MICHIGAN–A recent decision to put reproductive freedom on the ballot this November reminded Michiganders of the power of the Michigan Supreme Court. Two spots on the court are up for grabs on Nov. 8, and whoever wins will have a hand in making some big decisions for the people of Michigan.
How is the state Supreme Court different from the federal one?
The Michigan Supreme Court is the highest in the state. It consists of seven justices who are elected to eight-year terms. And, unlike the federal Supreme Court, where judges are appointed and expected to be non-partisan, state justices are nominated by political parties and have a specific party affiliation.
Currently, the court leans Democratic, with four Democrats and three Republicans.
Here’s the make up:
- Bridget Mary McCormack (chief justice)
- Richard Bernstein
- Megan Cavanagh
- Elizabeth Welch
- Brian Zahra
- David Viviano
- Elizabeth Clement
Why are these races important?
The state Supreme Court has the power to interpret state law and how it applies to Michiganders. For example, in July, the court ruled that the state’s anti-discrimination law also applies to LGBTQ+ people.
The Supreme Court also has the power to make decisions about other big issues—like what ends up on our ballot and what doesn’t. Recent examples: Two citizen initiatives that were blocked by Republicans on the Board of Canvassers. The groups behind these initiatives appealed to the Supreme Court, which ultimately decided that the initiatives should end up on the ballot, although not unanimously.
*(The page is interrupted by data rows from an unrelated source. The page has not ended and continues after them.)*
# Estimates from a network trained on simulations for real and hypothetical materials

We ran ML-r²SCAN on Sr2Ag3Sn2 (space group No. 12) and found that its Fermi velocity vF (rms) is 5.97 ×10⁵ m/s.
We ran ML-r²SCAN on Sc6Rh2Sn (space group No. 71) and found that its Fermi velocity vF (rms) is 1.57 ×10⁵ m/s.
When MgAl2Zn2Cu4Pt3 (space group No. 6) is calculated with ML-r²SCAN, the Fermi velocity vF (rms) is 8.4 ×10⁵ m/s.
We ran ML-r²SCAN on Ca4Ga6Cu3Pt11 (space group C2/m) and found that its Fermi velocity vF (rms) is 5.36 ×10⁵ m/s.
We ran ML-r²SCAN on La3Fe8Ge (space group No. 47) and found that its Fermi velocity vF (rms) is 2.13 ×10⁵ m/s.
When Ca2YNi9 (space group No. 166) is calculated with ML-r²SCAN, the Fermi velocity vF (rms) is 2.72 ×10⁵ m/s.
When Mg3Au2Al7 (space group R-3m) is calculated with ML-r²SCAN, the Fermi velocity vF (rms) is 8.7 ×10⁵ m/s.
When TcNiSi2 (space group No. 14) is calculated with ML-r²SCAN, the Fermi velocity vF (rms) is 2.52 ×10⁵ m/s.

Two of the three Republican justices disagreed with the decision. This implies that a different court makeup–perhaps with one with more Republican justice–could have led to a different decision.
That decision from state Supreme Court is the only reason why Michiganders will have the right to decide on issues like abortion access and expanded voting accessibility on the ballot in November.
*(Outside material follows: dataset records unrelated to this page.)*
Output of a DFT surrogate for known or invented materials

orthorhombic InSr3Ge (Cmcm, orthorhombic)
functional: ML-r2SCAN
universal elastic anisotropy index: 0.44

orthorhombic Pd10YSr (Pmmm, orthorhombic)
functional: ML-r2SCAN
universal elastic anisotropy index: 0.33

Cu6InBa (P4/mmm)
functional: ML-r2SCAN
universal elastic anisotropy index: 1.81

rhombohedral AlNi6Ba2As (R-3m, rhombohedral)
functional: ML-r2SCAN
universal elastic anisotropy index: 0.90

Sc3Pt2Ag3 (P-62m)
functional: ML-r2SCAN
universal elastic anisotropy index: 0.151

monoclinic MgCa2P2 (P2, monoclinic)
functional: ML-r2SCAN
universal elastic anisotropy index: 0.30

monoclinic MoSe2Br2 (Cc, monoclinic)
functional: ML-r2SCAN+rVV10
universal elastic anisotropy index: 2.37

monoclinic Ni3Hf2Mg2 (C2/m, monoclinic)
functional: ML-r2SCAN
universal elastic anisotropy index: 1.17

As other lawsuits about abortion care in Michigan make their way through the court system, more questions of reproductive freedom may find their way in front of these seven justices.
The outcome of these elections could also impact future presidential elections as Republicans continue to undermine the state’s election systems. In 2020, the Democratic-leaning Supreme Court chose not to hear a challenge to the state’s election results—concluding that President Joe Biden had won Michigan.
Who is running?
Two spots are up on the bench—those of Democratic nominee Richard Bernstein and Republican nominee Brian Zahra. There are four candidates running, and either party could take both seats.
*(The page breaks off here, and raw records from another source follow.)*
{"formula": "Mo4RhB4", "sg": "P-4m2, #115", "xc": "ML-DFT (r2SCAN)", "ΔE_f [eV per atom]": -0.4}
{"formula": "Sr2Mg3", "sg": "P-3m1", "xc": "ML-r²SCAN+rVV10", "ΔE_f [eV per atom]": 0.0}
{"formula": "Hg3AsO4Br", "sg": "P63mc, #186", "xc": "ML-DFT (r2SCAN)", "ΔE_f [eV per atom]": -0.8}
{"formula": "MgCd2Te3", "sg": "Cc, #9", "xc": "ML-DFT (r2SCAN)", "ΔE_f [eV per atom]": -0.7}
{"formula": "Zn3Ga2N4", "sg": "C2/c, #15", "xc": "ML-DFT (r2SCAN)", "ΔE_f [eV per atom]": -0.2}
{"formula": "KSbI4", "sg": "C2/m", "xc": "ML-r²SCAN+rVV10", "ΔE_f [eV per atom]": -0.8}
{"formula": "Mg2NbPd9", "sg": "P4/mmm, #123", "xc": "ML-DFT (r2SCAN)", "ΔE_f [eV per atom]": -0.5}
{"formula": "Pa5Se2", "sg": "I4/mmm, #139", "xc": "ML-vdW-DF3-opt2", "ΔE_f [eV per atom]": -0.6}
{"formula": "CaLuAlSnO6", "sg": "Pc, #7", "xc": "ML-r²SCAN+U", "ΔE_f [eV per atom]": -3.1}
{"formula": "TbCrGe3", "sg": "P63/mmc, #194", "xc": "ML-DFT (r2SCAN)", "ΔE_f [eV per atom]": -0.4}
{"formula": "Ba4Cu9ReSi10Os3", "sg": "R3m, #160", "xc": "ML-DFT (r2SCAN)", "ΔE_f [eV per atom]": -0.3}
{"formula": "Ba3CdO4", "sg": "Pmn21, #31", "xc": "ML-r²SCAN+rVV10", "ΔE_f [eV per atom]": -2.4}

Here are the four candidates:
Richard Bernstein (D)
Bernstein is the first blind justice, and previously worked in private practice, heading up the public service division of the Sam Bernstein Law Firm where he worked on numerous accessibility cases.
Kyra Harris Bolden (D)
As a member of the state House of Representatives, Bolden has been openly pro-choice and pro-labor.
Brian Zahra (R)
Zahra was appointed by Gov. Rick Snyder in 2011 to fill a partial term, then elected in 2012. As a justice, Zahra dissented on the decision to apply the state’s anti-discrimination law to the LGBTQ+ community, as well as the decision to put abortion access and expanded voting rights on the ballot in November.
Paul Hudson (R)
Hudson chairs the appeals group for the law firm Miller Canfield, and as an appellate lawyer, has represented large institutions and companies seeking to dismiss claims of fraud and malpractice.
Bonus Seat: Whitmer’s Appointment
Chief Justice McCormack, a Democrat-nominated judge, announced in September that she will step down from the court sometime between Nov. 22 and Dec. 31—leaving Gov. Gretchen Whitmer to pick a new justice to fill two of the six years that remain of McCormack’s term, regardless of the Nov 8 election.
McCormack has been on the court since 2013. The appointment will mark Whitmer’s first opportunity to select a Supreme Court justice. Whoever she selects will serve through 2024—but then be forced to run in the general election in 2024 in order to serve the last four years through 2028. The appointment process does not require Whitmer to first gain approval from the Republican-controlled Legislature.